The problem disappears if either (A) Derived is not in a namespace, or (B) Friend is in a namespace (the forward declaration of Friend is required and, of course, must be put in the namespace too).
Comment 4 David Piepgrass 2012-03-26 21:24:26 UTC
(In reply to comment #3) I forgot to mention my GCC version, 4.4.3 (the Windows build that comes with the current Android SDK.)
Comment 5 Jonathan Wakely 2012-03-26 23:45:55 UTC
(In reply to comment #3)
> I have run into this bug or a similar bug while porting my code from MSVC to
> GCC.

I don't think you have, I think GCC is right to reject your code and MSVC was wrong to accept it.

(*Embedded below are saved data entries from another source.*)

Computed values

At the r2SCAN+rVV10 level, KNa2Li2Bi4 (Cm) shows a magnetic moment per atom of 0.0 Bohr magnetons per atom. At the hybrid DFT (HSE06) level, Li2GePo3 (Cmc21) shows a magnetic moment per atom of 0.0 Bohr magnetons per atom. According to r2SCAN+D4, Zr2Te3 (R3m) (remark: the magnetic order is undecided) has a magnetic moment per atom of 0.3 Bohr magnetons per atom. According to hybrid DFT (HSE06), Na2Li2Cu2Se3 (No. 71) has a magnetic moment per atom of 0.0 Bohr magnetons per atom. According to r2SCAN+rVV10, Ta2Co (I4/mcm) has a magnetic moment per atom of 0.0 Bohr magnetons per atom. According to DFT (PBEsol), NaAlF4 (No. 5) has a magnetic moment per atom of 0.0 Bohr magnetons per atom. At the r2SCAN+rVV10 level, ordered CsI2.5Br0.5 (No. 11) shows a magnetic moment per atom of 0.0 Bohr magnetons per atom. At the DFT (PBEsol) level, ThSi2-type YSi2 (I41/amd) shows a magnetic moment per atom of 0.0 Bohr magnetons per atom. According to rev-vdW-DF2, NaSnP (No. 186) has a magnetic moment per atom of 0.0 Bohr magnetons per atom. According to rev-vdW-DF2, TlF-II has a magnetic moment per atom of 0.0 Bohr magnetons per atom. At the DFT (r2SCAN) level, ZrMnSi (No. 62) shows a magnetic moment per atom of 0.0 Bohr magnetons per atom. At the DFT (PBE) level, LuNb3H8 (No. 221) shows a magnetic moment per atom of 0.0 Bohr magnetons per atom. At the DFT (r2SCAN) level, CaBeSiO4 (I-4) shows a magnetic moment per atom of 0.0 Bohr magnetons per atom. At the DFT (r2SCAN) level, YZr2TaO8 (No. 42) shows a magnetic moment per atom of 0.0 Bohr magnetons per atom. According to r2SCAN+rVV10, PtGa2 (Cmce) has a magnetic moment per atom of 0.0 Bohr magnetons per atom. According to DFT (r2SCAN), AgBiSCl2 (No. 63) has a magnetic moment per atom of 0.0 Bohr magnetons per atom. According to DFT (r2SCAN), LiAuSn (No. 62) has a magnetic moment per atom of 0.0 Bohr magnetons per atom. At the DFT (r2SCAN) level, ReBe4Si (No. 216) shows a magnetic moment per atom of 0.0 Bohr magnetons per atom. According to r2SCAN+D4, (POBr3)(Br2)3 (No. 173) has a magnetic moment per atom of 0.0 Bohr magnetons per atom. At the DFT (r2SCAN) level, SrGe3 (No. 194) shows a magnetic moment per atom of 0.0 Bohr magnetons per atom. At the DFT (r2SCAN) level, Ca4Si9O19F6 (P2) shows a magnetic moment per atom of 0.0 Bohr magnetons per atom. According to DFT (r2SCAN), LiLaTi2O6 (No. 12) has a magnetic moment per atom of 0.0 Bohr magnetons per atom. According to r2SCAN+rVV10, Ti2O3(OH)2·2H2O (No. 12) has a magnetic moment per atom of 0.0 Bohr magnetons per atom. At the optB86b-vdW level, LiTaN2 (No. 166) shows a magnetic moment per atom of 0.0 Bohr magnetons per atom. According to DFT (r2SCAN), ordered Cs0.5Li0.5F (No. 15) has a magnetic moment per atom of 0.0 Bohr magnetons per atom. At the DFT (r2SCAN) level, BaAl2F8 (I4/mmm) shows a magnetic moment per atom of 0.0 Bohr magnetons per atom. At the DFT (r2SCAN) level, MgAu2O4 (No. 15) shows a magnetic moment per atom of 0.0 Bohr magnetons per atom. At the r2SCAN+rVV10 level, LiAgMgTe2 (No. 26) shows a magnetic moment per atom of 0.0 Bohr magnetons per atom. According to r2SCAN+rVV10, LuRuC (No. 131) (remark: the magnetic order is undecided) has a magnetic moment per atom of 0.0 Bohr magnetons per atom. According to rev-vdW-DF2, K2(NH3)H2 (Cm) has a magnetic moment per atom of 0.0 Bohr magnetons per atom. At the r2SCAN+rVV10 level, RbZn2Cl5 (No. 157) shows a magnetic moment per atom of 0.0 Bohr magnetons per atom. At the hybrid DFT (HSE06) level, InGeTe3 (No. 148) shows a magnetic moment per atom of 0.0 Bohr magnetons per atom.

DFT results

r2SCAN+rVV10 run on BaHfS3 (space group Pnma) finished: CBM effective mass = 0.38 m0
r²SCAN run on Sr2CdWO6 (space group P21/c) finished: CBM effective mass = 2.15 m0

Simulation summary

AlAg3 in Cmmm, in the unit cell of Zn3Al; DFT-HSE06 (remark: doubtful: it relaxed to a cell whose proportions differ from the given one's by over 8%; without LO-TO splitting); top zone-centre optical mode: 239 1/cm
TiNbCN in P-6m2; PET-OMat-S (machine-learned potential) (remark: without LO-TO splitting); top zone-centre optical mode: 608 1/cm
In3Al2P4Sb in R3m, +4.5% biaxial strain in the (0001) plane; PET-OMAD-S (machine-learned potential) (remark: without LO-TO splitting); top zone-centre optical mode: 421 1/cm
Ni5Mn in Cmmm; MACE-MPA-0 (machine-learned potential) (remark: without LO-TO splitting); top zone-centre optical mode: 251 1/cm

> I need to declare that a class in the global namespace is a friend of my
> template class. However, I discovered that the bug still occurs if no templates
> are involved.

Because you haven't hit this bug :)

> Here's my repro:
> 
> class Friend;
> namespace Foo
> {
>     class Base {
>     };
>     class Derived : protected Base {
>         friend class Friend;

The standard says this declares Friend as a member of the "innermost non-class scope" which is namespace Foo.

>     };
> }
> class Friend {
>     void F(const Foo::Derived* data) const 
>     {
>         // error: 'Foo::Base' is an inaccessible base of 'Foo::Derived'
>         const Foo::Base* dataB = data;
>     }
> };
> 
> The problem disappears if either (A) Derived is not in a namespace, 

Because then the innermost enclosing non-class scope is the global namespace, so the same ::Friend class is found.

> or (B)
> Friend is in a namespace (the forward declaration of Friend is required and, of
> course, must be put in the namespace too).

Because then you define the same class as declared by the friend declaration.

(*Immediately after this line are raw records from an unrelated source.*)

Computed values

C$_{12}$F$_{8}$N$_{4}$O$_{2}$ (space group #12)
functional: DFT (LDA)
calculated band gap E$_{g}$: 1.15 eV

Cr$_{4}$ZrSe$_{8}$ (space group #164), ε$_{biax}$ = +0.75% in the (0001) plane
functional: OFR2
calculated band gap E$_{g}$: 0.00 eV

C$_{18}$H$_{12}$N$_{4}$ (space group #2)
functional: HSE06+D3(BJ)
calculated band gap E$_{g}$: 2.18 eV

Ca$_{3}$BeGe$_{6}$ (space group #6)
functional: DFT-HSE06
calculated band gap E$_{g}$: 0.00 eV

DFT results

Tl3CeSc2S6 in C2/m; r2SCAN+rVV10; magnetic moment per atom 0.08 μB/atom
Mg2GaCr3S8 in R-3m; r2SCAN meta-GGA; magnetic moment per atom 0.00 μB/atom
YScNpO6 in P-31c; r2SCAN+U; magnetic moment per atom 0.11 μB/atom
Co2NiPd6 in C2/m; r2SCAN meta-GGA; magnetic moment per atom 0.79 μB/atom
NiAuO2 in P63/mmc; r2SCAN+U; magnetic moment per atom 0.28 μB/atom
Ba2SrNpO6 in P21/c; r2SCAN meta-GGA; magnetic moment per atom 0.00 μB/atom
HfCr6P4 in P-6m2; r2SCAN meta-GGA; magnetic moment per atom 0.06 μB/atom
VFeNiPt in I-4m2; r2SCAN meta-GGA; magnetic moment per atom 0.38 μB/atom
ZrTi2Sb in Cmcm; r2SCAN meta-GGA; magnetic moment per atom 0.00 μB/atom
FeRhIr in I4mm; r2SCAN meta-GGA; magnetic moment per atom 0.00 μB/atom
CuNiPtO4 in Imma; r2SCAN+U; magnetic moment per atom 0.00 μB/atom
Rb6ZrF12 in R-3; r2SCAN meta-GGA; magnetic moment per atom 0.11 μB/atom
low-temperature phase MnBi; r2SCAN meta-GGA; magnetic moment per atom 1.98 μB/atom; vs measured: saturation moment per atom 1.92 μB (NiAs type, low-temperature phase)
Mg2ZnNpO6 in R3; r2SCAN meta-GGA; magnetic moment per atom 0.10 μB/atom
NiPd12Zn3 in P4/mmm; r2SCAN meta-GGA; magnetic moment per atom 0.14 μB/atom
HfFe4Zn8 in I4/mmm; r2SCAN meta-GGA; magnetic moment per atom 0.00 μB/atom
BaMnSi3O9 in P-6c2; r2SCAN+U; magnetic moment per atom 0.00 μB/atom
Li4MnPtO6 in C2; r2SCAN+U; magnetic moment per atom 0.25 μB/atom
CeGdGa2I2 in P3m1; r2SCAN+rVV10; magnetic moment per atom 0.00 μB/atom
Ba5Gd8Co4O21 in I4/m; r2SCAN+U; magnetic moment per atom 0.00 μB/atom
Nb4CrSi3 in I4/mcm; r2SCAN meta-GGA; magnetic moment per atom 0.00 μB/atom
MnZn in P4/nmm; r2SCAN meta-GGA; magnetic moment per atom 0.00 μB/atom
Cr2Fe in P-1; r2SCAN meta-GGA; magnetic moment per atom 0.00 μB/atom
FePd4Ag in Pmmm; r2SCAN meta-GGA; magnetic moment per atom 0.70 μB/atom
{"compound": "HfSnS₄", "space_group": "P3̄m1", "system": "Se replacing S (next to 3 Hf), 1 in 16", "method": "PBE+D3(BJ)", "lattice constant a [Å]": 3.644, "lattice constant c [Å]": 11.60, "mean distance from the doped site to its 3 nearest neighbours [Å]": 2.673, "change in volume per atom [%]": 0.802}
{"compound": "Sn2HfGeN4", "space_group": "Cm", "method": "PBE", "lattice constant a [Å]": 9.531, "lattice constant b [Å]": 5.897, "lattice constant c [Å]": 5.336}
{"compound": "zinc-blende Sn₀.₅Ge₀.₅", "method": "PBE", "lattice constant a [Å]": 6.216, "density [g/cm³]": 5.291, "mean distance to the nearest neighbour [Å]": 2.692, "mean distance from Sn to its 4 nearest neighbours [Å]": 2.692}
{"compound": "TiSnSe₄", "space_group": "P3m1", "system": "As replacing Se (site 3 of 4), 1 in 16", "method": "r2SCAN+D3(BJ)", "lattice constant a [Å]": 3.704, "lattice constant c [Å]": 12.17, "mean distance from the doped site to its 3 nearest neighbours [Å]": 2.557, "change in volume per atom [%]": -1.268}
{"compound": "HfZr₂S₂Se₂Te₂", "space_group": "C2", "system": "Ta replacing Zr (site 1 of 2), 1 in 6", "method": "r2SCAN+D3(BJ)", "lattice constant a [Å]": 6.525, "lattice constant b [Å]": 11.27, "lattice constant c [Å]": 6.519, "mean distance from the doped site to its 6 nearest neighbours [Å]": 2.632, "change in volume per atom [%]": -1.998}
{"compound": "SnPbGe₂", "space_group": "P4̄m2", "system": "P replacing Ge, 6.25% P", "method": "PBE", "lattice constant a [Å]": 4.469, "lattice constant c [Å]": 6.359, "mean distance from the doped site to its 4 nearest neighbours [Å]": 2.717, "change in volume per atom [%]": -0.130}
{"compound": "ordered CdS₀.₆Se₀.₄", "space_group": "Cm", "system": "Bi replacing Se (site 2 of 2), 16.7% Bi", "method": "PBE", "lattice constant a [Å]": 14.34, "lattice constant b [Å]": 4.211, "lattice constant c [Å]": 10.59, "mean distance from the doped site to its 4 nearest neighbours [Å]": 2.861, "change in volume per atom [%]": 1.799}
{"compound": "ordered Al₀.₂Sc₀.₈N", "space_group": "I4/m", "system": "S replacing N (next to 2 Al and 4 Sc), 1 in 15", "method": "PBEsol", "lattice constant a [Å]": 7.039, "lattice constant c [Å]": 4.448, "mean distance from the doped site to its 6 nearest neighbours [Å]": 2.401, "change in volume per atom [%]": 3.497}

To fix your code you should change the friend declaration to refer to ::Friend

        friend class ::Friend;

Or in C++11

        friend Friend;

In both these forms the friend declaration refers to the already-declared ::Friend rather than declaring a new Foo::Friend class.
Comment 6 Jonathan Wakely 2012-03-26 23:51:26 UTC
G++ 4.6.0 and later correctly compile this

namespace A { template < class PIX > class B; }

void f(A::B<int>&);

template < class PIX > class A::B {
  friend void ::f(A::B<int>&);
  PIX z;
};

void f(A::B<int>& i) { int a = i.z; }

int main() {
  A::B<int> b;
  f(b);         // 1. error: f is ambiguous (no, there is no 2nd declaration!)
  ::f(b);       // 2. error: z is private (yes, but 'f' is a friend)
// A::f(b);      // 3. error: f is not a member of A (of course)
}

So I think this bug is fixed
Comment 7 etherice 2012-10-27 08:11:45 UTC
As Jonathan explains in comment #5, gcc is right to reject this code and MSVC is wrong to accept it. You will have to add a forward declaration of the class/function in order to declare it as a friend in the namespaced class. For example:

// on gcc 4.7.0 (linux), these forward declarations are required for the friend declarations in ns::NamespacedClass
class GlobalClass;
void globalFunction();

namespace ns {
	struct NamespacedClass {
		friend ::GlobalClass; // same result whether '::' or 'class' is part of declaration
		friend void ::globalFunction();
	private:
		NamespacedClass() {}
	};
}

struct GlobalClass {
	GlobalClass() { ns::NamespacedClass foo; }
};

void globalFunction() {
	ns::NamespacedClass foo;
}
Comment 8 etherice 2012-10-27 08:52:10 UTC
In MSVC's defense, the standard is vague (or insufficient) in this regard for 'friend class' declarations. It says:

"If a friend declaration appears in a local class (9.8) and the name specified is an unqualified name, a prior declaration is looked up without considering scopes that are outside the innermost enclosing non-class scope."
...
"For a friend class declaration, if there is no prior declaration, the class that is specified belongs to the innermost enclosing non-class scope, but if it is subsequently referenced, its name is not found by name lookup until a matching declaration is provided in the innermost enclosing nonclass scope."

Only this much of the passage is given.